Mr. Ruffman’s studies of historical catastrophes like the Lisbon earthquake of 1755 or the tsunami that hit Newfoundland in 1929 are more than just technical accounts of long-forgotten disasters. Drawing on a variety of sources like ships’ logs, newspaper stories, diaries and journals, and eyewitness accounts, he was able to present a complex picture of their human and social impacts.

His title for a study of the greatest natural disaster to visit our shores is deceptively dry: “The Multidisciplinary Rediscovery and Tracking of The Great Newfoundland and Saint-Pierre et Miquelon Hurricane of September, 1775.” It’s a harrowing account of the superstorm that killed over 4,000 people two-and-a-half centuries ago. “There are good reasons to try to understand the full range of natural catastrophes that beset a nation from time to time,” he wrote. “By knowing the highest storm surge, strongest winds, thickest ice or highest wave height, we are better able to design societal barriers and emergency responses. … At one time storm deaths occurred almost entirely at sea. … Now such deaths are increasingly on the land, as more urban growth is located in low-lying coastal areas. The threat from catastrophic hurricanes and related storm surges is still real.”

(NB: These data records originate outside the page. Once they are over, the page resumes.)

First-principles data

Calculations on HfN (P63/mmc) with LAK yield an average volume per atom of 11.8 A^3/atom. Measurements on HfN (Fm-3m) find a volume of 11.53 Å³/atom (diffraction).
With PBE+D3(BJ), we obtain for Hg3AsSe4I (P63mc) (sheared by +3.38% between the [1-100] and [11-20] axes) a calculated band gap of 1.11 eV. Measurements on Hg3AsSe4I (P63mc) find an optical gap of 2.13 eV (taken as an indirect gap, at an unstated temperature, from a Tauc plot of absorption, on a single crystal).
Calculations on TiSnS3Se (P3m1) with PBE+D3(BJ) yield a ρ of 4.434 g cm⁻³, a mean nearest-neighbour distance of 2.516 angstrom, a unit cell dimension a of 3.557 angstrom, a unit-cell edge length c of 11.68 angstrom and an average nearest-neighbor distance at the 6-coordinate Ti site of 2.508 angstrom.
With PBE, we obtain for a sheet of ZrSnTe4 (+0.8% biaxial strain in its plane) an E_vac − EF of 5.31 eV.
With LAK, we obtain for La2FeCoO6 (C2/m) a near-Fermi-level density of states (DOS, window half-width ≈ 0.4 eV) of 0.081 states/eV per atom, a DOS spin polarization near EF of 51.38 % and a maximum atom-resolved spin moment of 4.013 Bohr magnetons.
With PBE, we obtain for LiPbH3 (Pm-3m) (fixed LiBaH3 cell) a calculated band gap of 0.00 eV.
Calculations on WMo2 (P-3m1) (+2.4% uniaxial deformation along [0001]) with EAM (force field) (remark: without LO-TO splitting) yield an ω_max(Γ) of 255 1/cm.
With rev-vdW-DF2, we obtain for FeI2 (P-3m1) (+1% biaxial strain parallel to (0001)) a net magnetization of 0.00 μB/atom.
With PBE, we obtain for BiGa2N3 (P3m1) a ρ of 7.507 g cm⁻³, a mean nearest-neighbour distance of 2.068 angstrom, a unit cell dimension a of 3.331 angstrom, a unit-cell edge length c of 17.98 angstrom and an average nearest-neighbor distance at the 4-coordinate Bi site of 2.370 angstrom.
With r2SCAN, we obtain for TiSnSi2O8 (P3) (at 4 GPa) a unit cell dimension a of 5.024 angstrom, a unit-cell edge length c of 9.417 angstrom, a ρ of 2.830 g cm⁻³, a mean nearest-neighbour distance of 1.690 angstrom and an average nearest-neighbor distance at the 4-coordinate Ti site of 1.796 angstrom.
With PBE, we obtain for Zn5SSe3Te (Imm2) an electron effective mass of 0.10 m0.
Calculations on ordered Sn0.25Si0.75 (P-4m2) (fixed GeSi3 cell) with r2SCAN (remark: without LO-TO splitting) yield an ω_max(Γ) of 540 1/cm.
With SevenNet-0 (machine-learned potential), we obtain for CdPbSSe (R3m) a bulk modulus K of 57 GPa.
Calculations on GeGa4Te7 (P-3m1) (-2% uniaxial strain along [1-100]) with rev-vdW-DF2 yield a uniaxial tensile stress (negative in compression) of -0.646 GPa.
With PBE+D3(BJ), we obtain for AuScSTe (R3m) (fixed AuAlSTe cell) a mean nearest-neighbour distance of 2.505 angstrom and a first-shell ⟨d⟩ at the Sc site of 2.385 angstrom.
Calculations on a 2D sheet of ZrSnN2Cl2 with PBEsol yield a unit cell dimension a of 3.492 angstrom, a unit-cell edge length b of 6.345 angstrom, a mean nearest-neighbour distance of 2.304 angstrom, a distance between the outermost atomic planes of 6.420 angstrom, a d_min(N–first shell) of 2.087 angstrom and a longest N bond length in the first coordination shell of 2.307 angstrom.
Calculations on K6InAuS4 (R-3) with r2SCAN yield a calculated band gap of 0.90 eV.
With LDA, we obtain for NbWS3Se (P3m1) (+1.5% biaxial strain parallel to (0001)) a near-Fermi-level density of states (DOS, window half-width ≈ 0.2 eV) of 0.471 states/eV per atom.
With AM05, we obtain for Ta3FeS6 (P6322) (-1.5% uniaxial deformation along [0001]) a net magnetization of 0.01 μB/atom.
With PBE, we obtain for NaI (Pm-3m) a ρ of 3.707 g cm⁻³, a mean nearest-neighbour distance of 3.520 angstrom, a unit cell dimension a of 4.065 angstrom and an average nearest-neighbor distance at the 8-coordinate Na site of 3.520 angstrom. In the lab, NaI (Fm-3m) shows a density of 3.67 g/cm³.
Calculations on Ga5AlN6 (Cm) with PET-OMAD-S (machine-learned potential) yield a heat of formation of -0.76 eV per atom.
With PBE, we obtain for LaYAl2O6 (Imm2) a Debye temperature from elastic wave velocities of 625.0 K.
With PBEsol, we obtain for ScInO3 (P63/mmc) an average volume per atom of 12.8 A^3/atom.
Calculations on RbVCrO6 (Imma) (P = 4 GPa) with PET-OMat-S (machine-learned potential) yield an average volume per atom of 13.1 A^3/atom.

Mr. Ruffman never lost his fascination with the life of his chosen city, Halifax. In an e-mail, Ms. Cuttell, the Halifax councillor, wrote that he was still showing up for council meetings shortly before he died. “Alan was a knowledge-keeper,”' she wrote, “and with his passing, a lot of local knowledge has been lost.”

Mr. Ruffman leaves his wife, Linda Christiansen-Ruffman; sister, Gillian Danner; half-sister, Mag Ruffman; and half-brother, Ted Ruffman. Another half-brother, Gregory Williamson, is deceased.

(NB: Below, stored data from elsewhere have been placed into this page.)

Simulation summary

## a free-standing (10-10) film of 5 cation layers cut from wurtzite (P63mc) GaN, bare
r²SCAN+rVV10 results
remark: not checked against measurements; the k-mesh can miss a band edge
ionisation energy I (mean of top and bottom faces): 5.91 eV
electron affinity averaged over both surfaces: 3.97 eV
theoretical Eg (counting any surface states): 1.94 eV

## free-standing Hf0.5Zr0.5O2 slab (parent phase: monoclinic P21/c, orientation: (110), cation layers: 12), layered order with Hf and Zr each on every other plane, no surface passivation
r²SCAN+rVV10 results
remark: the same calculation in HSE06 missed its lab check; the k-mesh can miss a band edge
bulk-referenced ionization potential on the side with the higher vacuum level: 6.22 eV
ionization energy (IE) from the bulk VBM to the lower of the two faces' vacuum levels: 6.11 eV

## freestanding (001)-oriented rutile TiO2 (P42/mnm) film 10 cation layers thick, both in-plane lattice parameters strained by -2%, bare faces
one-shot HSE06 on r²SCAN+rVV10 orbitals and geometries results
remark: this method missed its lab check; the k-mesh can miss a band edge
bulk-referenced ionization potential on the side with the higher vacuum level: 6.76 eV
ionization energy (IE) from the bulk VBM to the lower of the two faces' vacuum levels: 6.75 eV

## free-standing HfO2 slab (parent phase: antipolar orthorhombic Pbca, orientation: (211), cation layers: 5), indexing cell 10.0 × 5.2 × 5.0 Å, biaxial strain: +1.5%, adsorbates: none
r²SCAN+rVV10 results
remark: the same calculation in HSE06 missed its lab check; the k-mesh can miss a band edge
ionisation potential from the bulk valence band maximum averaged over the two faces: 7.45 eV

## free-standing ZrO2 slab (parent phase: monoclinic P21/c, orientation: (-101), cation layers: 8), O → 2 F substitution, 1 per 35 Å² on each side
r²SCAN+rVV10 results
remark: not checked against measurements; the k-mesh can miss a band edge
ionisation energy I (mean of top and bottom faces): 8.62 eV
electron affinity averaged over both surfaces: 4.31 eV
theoretical Eg (counting any surface states): 4.31 eV

## a free-standing (001) film of 6 cation layers cut from θ (C2/m) Al2O3, indexed on a 11.8 × 2.9 × 5.6 Å cell, 2×1 cell, with 2 × (O replaced by NH) on each face per 34 Å² cell
r²SCAN+rVV10 results
remark: not checked against measurements; sensitive to the arrangement of H; the k-mesh can miss a band edge
ionisation energy I (mean of top and bottom faces): 6.54 eV
electron affinity averaged over both surfaces: 1.76 eV
theoretical Eg (counting any surface states): 4.77 eV

## a free-standing (101) film of 10 cation layers cut from rutile (P42/mnm) SnO2, bare
one-shot HSE06 on r²SCAN+rVV10 orbitals and geometries results
remark: not checked against measurements; the k-mesh can miss a band edge
ionisation energy I (mean of top and bottom faces): 8.39 eV

## a free-standing (0001) film of 4 cation layers cut from layered hexagonal (P63/mmc) AlN, indexed on a 3.3 × 3.3 × 4.1 Å cell, bare
HSE06 on r²SCAN+rVV10 geometries results
remark: not checked against measurements; the k-mesh can miss a band edge
ionisation energy I (mean of top and bottom faces): 6.27 eV
electron affinity averaged over both surfaces: 1.50 eV
theoretical Eg (counting any surface states): 4.77 eV

## free-standing HfO2 slab (parent phase: monoclinic P21/c, orientation: (-111), cation layers: 6), bare, doped with 1 Nb for Hf and 1 N for O per 44 Å² cell, dopants in the middle layers
r²SCAN+rVV10 results
remark: not checked against measurements; the k-mesh can miss a band edge
IE (higher-E_vac face): 6.85 eV
ionization energy of the surface with the lower vacuum level: 6.79 eV
electron affinity (EA) at the higher-vacuum-level face: 3.47 eV
EEA on the low-vacuum-level side of the slab: 3.42 eV
theoretical Eg (counting any surface states): 3.37 eV

## isolated slab of 6 cation layers cut parallel to the (001) plane of β-Ga2O3 (space group C2/m), indexed on a 12.2 × 3.0 × 5.8 Å cell, 2×1 cell, with 2 × (O replaced by 2 F) on each face per 37 Å² cell
one-shot HSE06 on r²SCAN+rVV10 orbitals and geometries results
remark: this method missed its lab check; the k-mesh can miss a band edge
ionisation potential from the bulk valence band maximum averaged over the two faces: 11.11 eV

## freestanding (111) film of cubic-phase CeO2 (fluorite, space group Fm-3m) with a thickness of 5 cation layers, double-sided NH3 adsorption, 1 per side per 51 Å² cell
one-shot HSE06 on r²SCAN+rVV10 orbitals and geometries results
remark: not checked against measurements; sensitive to the arrangement of H; the k-mesh can miss a band edge
ionisation energy I (mean of top and bottom faces): 5.92 eV

## unsupported 6-cation-layer (100) slab cleaved from ferroelectric o-HfO2 (Pca21), polar axis c, 1×2 cell, bare, doped with 1 Si for Hf per 51 Å² cell, dopants in the middle layers
one-shot HSE06 on r²SCAN+rVV10 orbitals and geometries results
remark: not checked against measurements; includes the doped film's leaving its phase; the k-mesh can miss a band edge
IE (higher-E_vac face): 8.43 eV
ionization energy of the surface with the lower vacuum level: 8.34 eV
electron affinity (EA) at the higher-vacuum-level face: 2.93 eV
EEA on the low-vacuum-level side of the slab: 2.84 eV
theoretical Eg (counting any surface states): 5.50 eV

One of the most poignant pieces of Mr. Ruffman’s legacy will remain, like Orphan Knoll, forever out of sight. Off the south coast of Newfoundland, near the site where the Titanic sank, there are seven undersea hills referred to collectively as the Fogo Seamounts. At Mr. Ruffman’s request, those features now have names: Algerine, Birma, Carpathia, Frankfurt, Mackay-Bennett, Montmagny, Mount Temple. They are the names of the ships that responded to the Titanic’s calls for help.